Point of View: From Theatre To Film: Part I

“It’s a simply marvelous play, but do you think there is a movie in it?”

– Successful film producer who shall remain nameless

The first original play I directed for the Cygnet Theatre Company was a beautiful piece called Star.  It was a very dynamic play, which skipped back and forth from present day Toronto to Second World War Berlin.  The playwright, Samantha Swan, painted a very large canvas, with about 40 scenes and 50 characters in the 90 minute play, taking place in dozens of locations, from cafe to bomb shelter, ocean liner to interrogation room, cattle car to war-torn fields.

Producers we happened to meet during this period admired the writing, but said without qualification that it would be impossible to mount because of its enormous scale.  Swan was perplexed.  She had written it to be performed by 6 actors, (5 if need be), with 2 chairs on an empty stage.  Even I had difficulty imagining how this could be done.  But she is smart, so I trusted her, and we mounted the play ourselves, with our own company.

My only real job as the director, I figured, was to bring the play intended by the playwright as fully to life as possible, with no clever bullshit showing off what a brilliant director I thought I was.  I often wish more directors approached the work this way.

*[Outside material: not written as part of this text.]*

Formula; System; Functional; Remark; Result
oxygen interstitial (O_i) in low-density amorphous InGaZnO4, density 5.53 g/cc; at a site where it rests at charge 0 as a peroxide ion, with O bonded to Zn at 1.89 Å, In at 2.10 Å, and O bonded to Ga at 1.88 Å, Zn at 2.13 Å, Fermi level at the conduction band minimum, against ½O2; HISS; "a learned potential made the glass; not checked against measurements, and a related check on crystals missed; one site in one model; includes a lasting rearrangement of the glass"; formation energy (charge -2) -1.62 eV
CHCHCCH2O adsorbed on Ru(10-15); -; rev-vdW-DF2; this method missed its lab check; formation energy (against CH4(g), H2O(g) and H2(g)) 2.90 eV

At that point in my life, I had seen many plays, mostly bad. But I had watched many more – untold thousands of hours – of film and TV.  I had very little knowledge of stagecraft.  So, directing was a real learning laboratory exercise for me.  I knew only one thing for sure:  not one moment of the play should be boring.

A couple of plays I’d seen in my life that were riveting from end to end, so it’s possible.  Why strive for anything less?

From this simple goal flowed every other problem and solution.  I believe it is the golden rule of storytelling – hold their interest.

You don’t actually need to be a genius to do this, but you do need to pay close attention to your audience.  When you are telling someone a story one on one, you should be able to tell moment by moment whether they are interested in what you are saying. At some point we have all been held prisoner by someone with no concept of how boring he is, who talked at us rather than to us. This person should neither direct nor be invited to dinner.

As a director, you must be capable of being simply an attentive audience member during rehearsals.  You have to be able to put aside all your ego, hopes, dreams, and anxieties, as they relate to the piece you are directing, often enough to get a sense of how the play will affect someone seeing it for the first time.  Maybe that’s impossible, but you can get close.  Then, after watching and listening, you put your director hat back on and assess what was boring, and what worked.  Then you try whatever you can to make it better.